Draft prospect Harris has room to grow
After staying healthy and filling out, Missouri State righty a hot commodity
Ryan Howard and Bill Mueller may be Missouri State's most famous baseball alumni, but the Bears deserve to be known as a pitching factory. They've sent nine arms to the big leagues in the past 10 years, most notably Shaun Marcum and Brad Ziegler.
That group also includes first-round picks Ross Detwiler and Brett Sinkbeil and supplemental first-rounder John Rheinecker. Pierce Johnson, a supplemental first-rounder in 2012, has pitched his way to Double-A with the Cubs and should give Missouri State another Major Leaguer in the near future.
The Bears are likely to have another first-round pick this June in Jon Harris, who might have more upside than any of the Missouri State pitchers who have come before him. Harris, the No. 10 prospect on MLB Pipeline's Top 100 Draft Prospects list, has a deeper repertoire than any of them, with one area scout saying that all four of Harris' pitches can grade as plus and do so often.

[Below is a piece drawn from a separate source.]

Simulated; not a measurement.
{"material": "A free film of α (corundum, R-3c) Al2O3 with (01-12) faces, 10 layers of cations thick, at its crystal's own lattice, bare", "series": ["A free film of α (corundum, R-3c) Al2O3 with (01-12) faces, at its crystal's own lattice, bare. What changes is the thickness.", "A free film of a compound in the phase α (corundum, R-3c) with (01-12) faces, 10 layers of cations thick, at its crystal's own lattice, bare. What changes is the compound."], "method": "Plane-wave PAW DFT in VASP 6.6.1, with static nuclei and a 600 eV cutoff, on a neutral periodic film of Al20O30 with 14 Å of vacuum and a dipole correction. It was cut from the crystal's r²SCAN+rVV10 structure (indexed on a cell of 4.750, 4.750 and 12.963 Å at 90.0°, 90.0° and 120.0°), with a face of 4.750 × 5.118 Å at 90.0°. Energies are on a 3×3 k-mesh. Levels are on a 4×4 one with Γ, which can miss a band's edge, and so are HSE06's energies, as differences from r²SCAN+rVV10's. One-shot HSE06 is HSE06's energy and levels on r²SCAN+rVV10's orbitals, without self-consistency. There is no vibrational energy, substrate or electrode. The learned potential PET-MAD, with an electrostatic term of ours, relaxed 144 arrangements of a face on 1 cut between the layers of cations, with the inside held, and then 10 whole films. With its steps, r²SCAN+rVV10 relaxed 1 structure. No larger cell was searched, and no other phase unless the film fell into it. Every atom was free, with no symmetry. The other functionals' values are single points on that structure and on its crystal's. By our own marks, a film keeps its phase if at most a twentieth of its middle layers' bonds break, as few are new, and as vectors they lie within 0.35 Å of the crystal's on average.", "known_errors": ["r²SCAN+rVV10's shifts of the outer atoms, against 18 from diffraction on TiO2, Al2O3, MgO and ZnO: 64% off on average (our mark is 40%), and 12 are too large in size; 16 of 18 have the right sign. This missed our marks.", "The check of bare surface energies against measurements is pending.", "The crystals' ionisation energies in HSE06, one-shot or self-consistent, against 9 from photoemission on oxides and GaN: 7% off on average (our mark is 10%), and 3 are too large in size; the changes between them are 71% off (mark 50%), and 24 of 27 go the right way. This missed our marks.", "A search with twice the effort, from another seed, found a lower form, by over 0.02 J/m², in 0 of 39 bare films that keep their phase. The largest gain was 0.00 J/m², or 0% of their mean surface energy.", "In PBEsol, Quantum ESPRESSO's energies for each area differ from VASP's by 1.1% on average, in 77 of our bare films.", "On average over the 27 of our bare Al2O3 films that had both, one-shot HSE06 differs from self-consistent HSE06 by 0.2% in the energy for each area, +0.06 eV (+0.7%) in the ionisation energy and -0.01 eV (-0.2%) in the gap."], "thickness_at_the_crystal's_density_nm": 1.74, "r²SCAN+rVV10_phase": "Of the 72 bonds that its middle has as cut, it has broken 0, and it has made 0 new. As vectors they lie 0.01 Å from the crystal's. The coordination there is 5.8. So it keeps its phase.", "energies": {"about": "The film's energy over that of its crystal, for the area of its two faces, so it's their mean.", "surface_energy_J_per_m2": {"r²SCAN+rVV10": 2.188, "r²SCAN": 1.954, "PBEsol": 1.836, "LDA": 2.032, "one-shot HSE06": 1.801, "spread_as_percent_of_the_main_value": 18}, "the_compound's_usual_phase": "α (corundum, R-3c)", "the_film's_energy_over_that_phase's_crystal_meV_per_cation": {"r²SCAN+rVV10": 332.0, "r²SCAN": 296.4, "PBEsol": 278.6, "LDA": 308.3, "one-shot HSE06": 273.2}}, "r²SCAN+rVV10_stress": {"about": "The film's stress beyond its crystal's, as the mean of its two faces. It's positive where a face would shrink, and x is along the cell's first axis.", "surface_stress_N_per_m": {"xx": -0.09, "yy": 1.5, "xy": 0.0}}, "levels_eV": {"the_top's_vacuum_over_the_bottom's": {"r²SCAN+rVV10": 0.0, "r²SCAN": 0.0, "PBEsol": 0.0, "LDA": 0.0}, "about_the_edges": "Against the vacuum beside each face. The film's own edges are its last filled and first empty levels, wherever in the film they lie. The crystal's edges are those of the bulk, placed by the mean potential at the middle layers' cations, so they leave out surface states and confinement.", "the_film's_own_edges": {"r²SCAN+rVV10": {"top": {"ionisation_energy": 6.59, "electron_affinity": 1.73}, "bottom": {"ionisation_energy": 6.59, "electron_affinity": 1.73}, "gap": 4.85}, "one-shot HSE06": {"top": {"ionisation_energy": 7.47, "electron_affinity": 1.61}, "bottom": {"ionisation_energy": 7.48, "electron_affinity": 1.61}, "gap": 5.86}}, "the_crystal's_edges": {"r²SCAN+rVV10": {"top": {"ionisation_energy": 7.33, "electron_affinity": 0.14}, "bottom": {"ionisation_energy": 7.33, "electron_affinity": 0.14}, "gap": 7.19}, "one-shot HSE06": {"top": {"ionisation_energy": 8.14, "electron_affinity": 0.01}, "bottom": {"ionisation_energy": 8.14, "electron_affinity": 0.01}, "gap": 8.14}}}, "r²SCAN+rVV10_structure": {"about": "Coordinations are Hoppe's effective ones, with their weighted bond lengths. An anion's charge is Bader's, with its hydrogens'. A face's anions are those down to 1.2 Å under its outer layer of cations.", "space_group_within_0.05_A": "P2/c", "its_cut_leaves_two_like_faces": true, "the_crystal": {"coordination": 5.8, "bond_A": 1.899, "bader_charge_e": 2.52, "anions": ["6 O on 4 cations at 1.91 Å, -1.68 e"]}, "layers_of_cations_from_the_top": {"coordination": [4.8, 5.8, 5.8, 5.8, 5.8, 5.8, 5.8, 5.8, 5.8, 4.8], "bond_A": [1.852, 1.91, 1.891, 1.898, 1.899, 1.899, 1.898, 1.891, 1.91, 1.852], "bader_charge_e": [2.5, 2.51, 2.52, 2.52, 2.52, 2.52, 2.52, 2.52, 2.51, 2.5]}, "spacings_between_them_A": [1.277, 2.116, 1.399, 2.058, 1.414, 2.058, 1.399, 2.116, 1.277], "their_changes_from_the_crystal's_percent": [-9.8, 2.8, -1.2, 0.0, -0.1, 0.0, -1.2, 2.8, -9.8], "each_face's_anions_and_any_foreign_ones_inside": {"top": ["2 O on 3 cations at 1.84 Å, -1.65 e", "2 O on 4 cations at 1.93 Å, -1.68 e"], "bottom": ["2 O on 3 cations at 1.84 Å, -1.65 e", "2 O on 4 cations at 1.93 Å, -1.68 e"]}, "cell_A": [[4.75, 0.0, 0.0], [0.0, 5.118, 0.0], [0.0, 0.0, 29.9]], "fractional_positions": {"O": "0.6556 0.5231 0.7663; 0.8332 0.0231 0.7663; 0.2986 0.9093 0.7356; 0.1902 0.4093 0.7356; 0.6489 0.2722 0.6949; 0.8400 0.7722 0.6949; 0.3402 0.6117 0.6525; 0.1487 0.1117 0.6525; 0.8003 0.4804 0.6155; 0.6888 0.9804 0.6155; 0.1491 0.8488 0.5806; 0.3402 0.3488 0.5806; 0.6478 0.6812 0.5355; 0.8418 0.1812 0.5355; 0.3013 0.0493 0.5000; 0.1885 0.5493 0.5000; 0.8420 0.9175 0.4645; 0.6479 0.4175 0.4645; 0.3405 0.7499 0.4194; 0.1494 0.2499 0.4194; 0.6892 0.1182 0.3845; 0.8008 0.6182 0.3845; 0.1493 0.9870 0.3475; 0.3408 0.4871 0.3475; 0.6495 0.8266 0.3051; 0.8407 0.3266 0.3051; 0.2993 0.1896 0.2644; 0.1909 0.6896 0.2644; 0.8339 0.0758 0.2337; 0.6563 0.5758 0.2337", "Al": "0.5223 0.1976 0.7527; 0.9664 0.6975 0.7527; 0.4912 0.6278 0.7100; 0.9976 0.1278 0.7100; 0.4938 0.2619 0.6393; 0.9951 0.7619 0.6393; 0.9935 0.1981 0.5925; 0.4957 0.6981 0.5925; 0.9948 0.8316 0.5237; 0.4950 0.3316 0.5237; 0.4951 0.7671 0.4764; 0.9949 0.2671 0.4764; 0.9939 0.9005 0.4075; 0.4961 0.4005 0.4075; 0.4944 0.8367 0.3607; 0.9957 0.3367 0.3607; 0.4920 0.4711 0.2900; 0.9983 0.9711 0.2900; 0.9672 0.4014 0.2473; 0.5231 0.9013 0.2473"}}, "run_times": ["a crystal's r²SCAN+rVV10 relaxation in VASP, with steps from PET-MAD (10 atoms): 409 s on 8 vCPUs (AMD EPYC).", "a search of the faces with the learned potential PET-MAD, 2 runs (50 atoms): 132 to 350 s each on 16 vCPUs (AMD EPYC).", "a film's r²SCAN+rVV10 relaxation in VASP, with steps from PET-MAD (50 atoms): 394 s on 16 vCPUs (AMD EPYC).", "a film's single points in VASP, in r²SCAN+rVV10, r²SCAN, PBEsol and the LDA, with Bader's charges by critic2 (50 atoms): 483 s on 16 vCPUs (Intel Xeon).", "a film's one-shot HSE06 single point in VASP, after one in r²SCAN+rVV10 (50 atoms): 455 s on 32 vCPUs (Intel Xeon).", "a crystal's single points in VASP, in r²SCAN+rVV10, r²SCAN, PBEsol and the LDA, with Bader's charges by critic2, 2 runs (10 atoms): 185 to 245 s each on 8 vCPUs (AMD EPYC, Intel Xeon).", "a crystal's one-shot HSE06 single point in VASP, after one in r²SCAN+rVV10 (10 atoms): 186 s on 16 vCPUs (AMD EPYC).", "a crystal's one-shot HSE06 single point in VASP, after one in r²SCAN+rVV10 (10 atoms): 212 s on 8 vCPUs (AMD EPYC)."]}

"He's a true four-pitch guy, and we've never really had one like him," said Paul Evans, the Bears' pitching coach since 1989. "Jon is a very good athlete, and he had four pitches when he got here. There's been some refinement and we tweaked some things, but he knew how to spin a true curveball and throw a true slider, and he had feel for a changeup. He had advanced pitches coming out of high school."
Big league teams had interest in signing Harris out of Hazelwood Central High (Florissant, Mo.) in 2012, but he carried just 160 pounds on his 6-foot-4 frame and didn't have enough present stuff to warrant a bonus that would divert him from Missouri State. After turning down the Blue Jays as a 33rd-rounder, he has added strength and velocity throughout his college career.
Harris now carries 190 pounds and usually pitches at 92-94 mph with his fastball, which features nice run and sink. His curveball is his best secondary pitch, as he can command it for strikes or entice hitters to chase it out of the strike zone. Harris' slider gives him a second distinct breaking ball, and he has significantly upgraded his changeup.
"He's matured on the mound so much," a second area scout said. "He's a good leader and a great competitor. He has a plus fastball and he's always had a good feel for his curveball. His changeup is a grade better now -- that's the separator for him. He's trusts it and he'll stick with it even if it gets off to a slow start, throw it in any count. His fastball command has improved, too. He pitches inside better now."
Harris has reduced his ERA from 3.87 as a freshman (when he won his first eight starts) to 3.16 as a sophomore and 2.29 so far this spring, when he has notched 89 strikeouts in 74 2/3 innings. He has recovered from a sprained left ankle in mid-March to deliver six quality starts in seven outings since then, often pitching in front of a growing audience of general managers, scouting directors and scouts.
Evans believes Harris still has room to get stronger and better.
"He's still projectable," Evans said. "I think other than his ability, that's what intrigues scouts. He came in at 6-foot-4 and 160 pounds, and he was a twig. Now he's 190 and he's still a pencil. You can dream on that body putting on another 25 or 30 pounds.
"We've had a lot of guys come in with that similar body type: Brett Sinkbeil, Ross Detwiler, Brad Ziegler, Pierce Johnson. With those decent-sized but thin-bodied guys, if you can put strength and weight on them, they'll make a push."
Now Harris is making a push to go in the upper half of the first round. One of the few top college pitching prospects this spring who has produced on the mound and stayed healthy, he could be the best model yet to come off Missouri State's assembly line.